_PAGE EXCERPT_
- - - - - - -

Welcome to my very first ever New Yorker subscription existential crisis

I have a subscription to The New Yorker, the print edition. It is the one magazine that I like holding in my hands while reading.

Circling unfamiliar, fanciful, and inventive words is part of my reading habit. Circling whole paragraphs. Underlining brilliant turns of phrase. Highlighting exciting writing. This magazine feeds that habit well. The writing is occasionally above my fighting weight, and I appreciate that.

Every time I read The New Yorker, I come away feeling a little smarter, a little more informed, and definitely motivated to keep writing.

Living in Mexico, the New Yorker can arrive two or three weeks later than it should. More often than not, it is the only thing in my mailbox. Late delivery didn’t matter when the content was less topical. Good writing is good writing and it is timeless. I always valued the New Yorker more for its literary content than for its news.

Even the front-of-the-book calendar on events happening in New York City is entertaining, even when those events occurred several weeks ago. New Yorker writers are like the city — bright, challenging, acerbic, engaging, chatty, witty, savvy and, above all, never dull.

- - - - - - -

_EXERCISE DIRECTIONS_
List every quality that the text about a New Yorker subscription gives to the magazine's writers in the sentence starting "New Yorker writers are like the city", keeping the order in which they appear.

- - - - - - -

Estimates, from a fitted model

# ML-estimated modulus of rigidity [gigapascals]; ML-estimated energy of formation [eV/atom]; ML-estimated highest Raman-active frequency [cm⁻¹]; ML-estimated Debye temperature [kelvin]; ML-estimated volume per atom [Å³]
Nb2RbPO10: 33.1 -2.5 1170 366 15.5
TaNbGa: 90 -0.28 298 323 16.9
Na0.4Li0.6I: 10.2 -1.4 190 177 30
Fe2.9204Cd0.0596O4: 61 -1.7 643 527 10.3
Ni2CO4: 69 -1.4 1435 576 9.4
SnV: 66 -0.17 297 344 18.7
SP7: 17.9 -0.09 561 294 21
KLa5H2S9: 25.9 -2.0 875 257 23
Al3Pt4.9V0.1: 73 -0.9 350 278 14.4
Ni3O0.033N1.067C1.8: 83 0.13 1063 458 9.1
cubic KSrF3 (Pm-3m): 22.6 -3.7 340 336 19.0
Al0.5Mn2B2Pt0.5: 110 -0.42 747 541 9.8
W2K7Cl15: 7.0 -1.8 338 172 28
Sr5SiB2: 17.0 -0.29 429 226 32
Tb2S2O7: 38.4 -2.7 1048 378 13.1
Nb3.72Al0.28: 37.1 -0.07 267 276 17.9
Ti3Si0.6Ge0.4C2: 135 -0.9 682 740 12.1
Eu2Si2O7: 54 -3.4 979 429 13.0
ZnCsF3: 23.0 -2.9 415 272 17.1
Se0.9S0.1: 9.6 0.01 366 153 27
Mn2.43Fe0.47Ca0.12Al1.98Ti0.3Si2.7O12: 92 -2.9 991 708 10.0
Mg2Si0.92Ge0.08: 47.7 -0.23 285 569 21
NiH2: 60 0.01 1176 589 5.8
Si3SnTe4: 15.5 -0.19 356 194 29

orthorhombic BeCr₂N₃ (space group Cmc2₁, #36) | ML-r²SCAN | modulus of rigidity: 97 GPa
Ba2Mn(OH)6 (space group P21/c) | ML-r2SCAN+U, with HSE06's ε∞ | static dielectric constant κ: 14.4
(100)-oriented monoclinic La₂RhPd surface (space group P2₁/m, #11) | ML-PBEsol | γ_surf: 0.88 J m⁻²
orthorhombic NiTeO₄ (space group Cmcm, #63), neutral O vacancy, O-rich | ML-r²SCAN | defect formation enthalpy ΔHf: 1.60 eV
amorphous Ge₀.₄₅Te₀.₃₅Se₀.₂ | ML-r2SCAN+D3 (remark: a learned potential made the glass) | estimated Eg (without band tails): 1.10 eV
(310)-oriented tetragonal MgSc₄N₄ surface (space group I4/m, #87) | an ML model of the study of adsorption in HSE06+D4 (starting from r2SCAN's structures) | adsorption energy ΔE_H calculated with HSE06+D4: -1.04 eV
Sr2Ni4CuSi3 (space group P2/c) | ML-r²SCAN | ħω_p: 3.69 eV
Al2TeO6 (space group P42/mnm), (101) surface, from the bulk band edges | ML-r²SCAN | VBM depth below vacuum: 7.38 eV
orthorhombic RaCaMgAsP (space group Cmc2₁, #36) | ML-r2SCAN and r2SCAN+rVV10 | static dielectric constant κ: 15.5
(221)-oriented orthorhombic BiCd₂VO₆ surface (space group Cmcm, #63), from the bulk band edges | ML-HSE06 | VBM depth below vacuum: 7.31 eV
rhombohedral CeTl₅SiTeSe₃S₄ (space group R3m, #160) | ML-r²SCAN | ε_elec from r2SCAN: 8.4
monoclinic AgTmS₂ (space group Pc, #7), native Tm interstitial, in the growth that favours it most | ML-r2SCAN with HSE06 band edges (remark: further charges may be stable) | midgap formation energy: 3.78 eV
(10-14)-oriented rhombohedral SrPaBi₂ surface (space group R-3m, #166) | ML-r²SCAN | VBM depth below vacuum: 3.84 eV
In(101) on HfGeO4(112) (scheelite structure) | ML-r2SCAN+rVV10 with HSE06 band edges | electron barrier height: 2.71 eV
Ga₀.₅₆₂₅Al₀.₄₃₇₅As/Ge heterojunction, strained to GaP (110) | ML-HSE06+SOC (remark: this method failed a lab check) | CBO (second layer − the first layer): -0.11 eV
VP4 on c-BN(110) | ML-r2SCAN with HSE06 band edges (remark: this method failed a lab check) | electron barrier height: 2.89 eV
SbLuTeSe2 (space group P21/c) | ML-GW (G0W0 from r2SCAN) | estimated bandgap: 1.49 eV
Cs3Rh3Au7 (space group P-3) | ML-r²SCAN | ħω_p: 2.43 eV
orthorhombic Dy₂ZnS₄ (space group Pnma, #62), Tc-on-Dy substitution | ML-DD-RSH-CAM (remark: further charges may be stable; 4f levels left out) | (+/0) CTL above the VBM: 1.12 eV
diamond(001) covered by Ta₅Si₃ | ML-r2SCAN with HSE06 band edges (remark: this method failed a lab check) | electron barrier height: 4.17 eV
amorphous Si₀.₆₁P₀.₃₃Y₀.₀₆O₂.₁₄ | ML-r2SCAN+rVV10 (remark: a learned potential made the glass) | E: 60 GPa
YNb2O5N (space group P21), (001) surface | ML-r²SCAN | VBM depth below vacuum: 6.71 eV
amorphous As74Ta26 oxide | ML-r²SCAN (remark: a learned potential made the glass) | low-frequency dielectric constant: 12.3
86.4SiO2-7.4Y2O3-6.2Al2O3 glass (mol%) | ML-HSE06 (remark: a learned potential made the glass) | estimated bandgap with tail states: 5.97 eV
Sr3VP3O (space group Pnma) | ML-r2SCAN+rVV10 | CBM effective mass: 1.74 m₀
rhombohedral SrMnO₃ (space group R-3m, #166) | ML-r2SCAN+U | average linear thermal expansivity at T = 300 K: 10.8 ×10⁻⁶ K⁻¹
trigonal BaAgInF₆ (space group P312, #149), neutral Ag vacancy, Ag-rich | ML-r²SCAN | defect formation enthalpy ΔHf: 1.26 eV
amorphous Te₀.₄₅Nb₀.₃₃Ge₀.₁₄Se₀.₀₈ | ML-r²SCAN (remark: a learned potential made the glass) | low-frequency dielectric constant: 19.1
Pa-3 CuS2(100) on P63mc ZnO(11-20) | ML-r2SCAN+rVV10 with HSE06 band edges (remark: this method failed a lab check) | electron barrier height: 0.99 eV
CaCoSi3 (space group I4mm) | ML-r²SCAN | average linear thermal expansivity at T = 300 K: 11.4 ×10⁻⁶ K⁻¹
tetragonal BiVO₄ (space group I4₁/a, #88), native vanadium interstitial | ML-DD-RSH-CAM (remark: further charges may be stable) | (0/-) CTL above the VBM: 2.78 eV
fcc Ge(111) covered by monoclinic NbTe₂(20-1) | ML-r2SCAN+rVV10 (remark: this method failed a lab check) | separation work: 0.79 J m⁻²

Crystal & Method & Remark & Static relative permittivity ε$_r$ \\
\hline
amorphous Si7Ge15Se30S48 & ML-r2SCAN & a learned potential made the glass & 5.81 \\
Ti$_{0.47}$Si$_{0.31}$Y$_{0.22}$O$_{1.89}$ glass & ML-r2SCAN & a learned potential made the glass & 15.4 \\
amorphous As78Sr22 oxide & ML-r2SCAN & a learned potential made the glass & 9.8 \\
amorphous Si59Mg34Co7 oxynitride with 18% N & ML-r2SCAN & a learned potential made the glass & 7.43 \\
B$_{0.68}$Ta$_{0.32}$O$_{1.82}$ glass & ML-r2SCAN & a learned potential made the glass & 8.1 \\
Ti$_{0.84}$Al$_{0.13}$B$_{0.03}$O$_{1.92}$ glass & ML-r2SCAN & a learned potential made the glass & 26.5 \\
Hf$_{0.7}$Si$_{0.18}$Ge$_{0.09}$B$_{0.03}$O$_{1.985}$ glass & ML-r2SCAN & a learned potential made the glass & 13.7 \\
HfZrAlO$_x$N$_y$ glass (Hf:Zr:Al = 68:17:15, O:N = 70:30) & ML-r2SCAN & a learned potential made the glass & 21.9 \\
Si$_{0.63}$Al$_{0.29}$Mg$_{0.08}$O$_{1.775}$ glass & ML-r2SCAN & a learned potential made the glass & 5.15 \\
amorphous Co90Sr6Si4 oxide & ML-r2SCAN & a learned potential made the glass & 13.1 \\
amorphous Nb68Ti27Si5 oxide & ML-r2SCAN & a learned potential made the glass & 24.1 \\
amorphous Ti50Ni22Al18Hf10 oxynitride with 34% N & ML-r2SCAN & a learned potential made the glass & 23.8 \\
amorphous Ge28Sn15S45Te12 & ML-r2SCAN & a learned potential made the glass & 21.0 \\
amorphous Mg80P10Sr10 oxide & ML-r2SCAN & a learned potential made the glass & 9.9 \\
Ti$_{0.65}$Ta$_{0.23}$Ba$_{0.08}$Nb$_{0.04}$O$_{2.055}$ glass & ML-r2SCAN & a learned potential made the glass & 25.8 \\
Mg$_{0.26}$Te$_{0.56}$S$_{0.18}$ glass & ML-r2SCAN & a learned potential made the glass & 21.6 \\
AlSiLaO$_x$N$_y$ glass (Al:Si:La = 58:27:15, O:N = 50:50) & ML-r2SCAN & a learned potential made the glass & 12.0 \\
SiSrO$_x$N$_y$ glass (Si:Sr = 94:6, O:N = 24:76) & ML-r2SCAN & a learned potential made the glass & 8.2 \\
HfSrO$_x$N$_y$ glass (Hf:Sr = 96:4, O:N = 63:37) & ML-r2SCAN & a learned potential made the glass & 23.0 \\
amorphous 57.1SnO$_{2}$–33ZrO$_{2}$–5.5In$_{2}$O$_{3}$–4.4Ga$_{2}$O$_{3}$ (mol%) & ML-r2SCAN & a learned potential made the glass & 16.4 \\
Ge$_{0.39}$Si$_{0.37}$Ba$_{0.24}$O$_{1.76}$ glass & ML-r2SCAN & a learned potential made the glass & 8.0 \\
Zr$_{0.7}$Ba$_{0.3}$O$_{1.7}$ glass & ML-r2SCAN & a learned potential made the glass & 19.3 \\
Ge$_{0.48}$Te$_{0.22}$Se$_{0.3}$ glass & ML-r2SCAN & a learned potential made the glass & 25.3 \\
La$_{0.65}$Si$_{0.2}$Hf$_{0.15}$O$_{1.675}$ glass & ML-r2SCAN & a learned potential made the glass & 20.3 \\
amorphous Sn65S35 oxide & ML-r2SCAN & a learned potential made the glass & 10.7 \\
amorphous Al71Si29 oxynitride with 16% N & ML-r2SCAN & a learned potential made the glass & 7.8 \\
amorphous In67Ge22Sn11 oxide & ML-r2SCAN & a learned potential made the glass & 14.4 \\
amorphous Ta71Ni24Si5 oxide & ML-r2SCAN & a learned potential made the glass & 16.6 \\
a-Nb$_{0.62}$Hf$_{0.38}$O$_{0.924}$N$_{0.924}$ & ML-r2SCAN & a learned potential made the glass & 28.9 \\
amorphous Hf41Zn32Ga27 oxide & ML-r2SCAN & a learned potential made the glass & 15.5 \\
amorphous B60Si24Ti16 oxide & ML-r2SCAN & a learned potential made the glass & 4.88 \\
Zr$_{0.38}$Hf$_{0.29}$Nb$_{0.23}$Si$_{0.1}$O$_{2.115}$ glass & ML-r2SCAN & a learned potential made the glass & 19.2 \\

- - - - - - -

_SOLUTION TO THE PROBLEM_
- bright
- challenging
- acerbic
- engaging
- chatty
- witty
- savvy
- never dull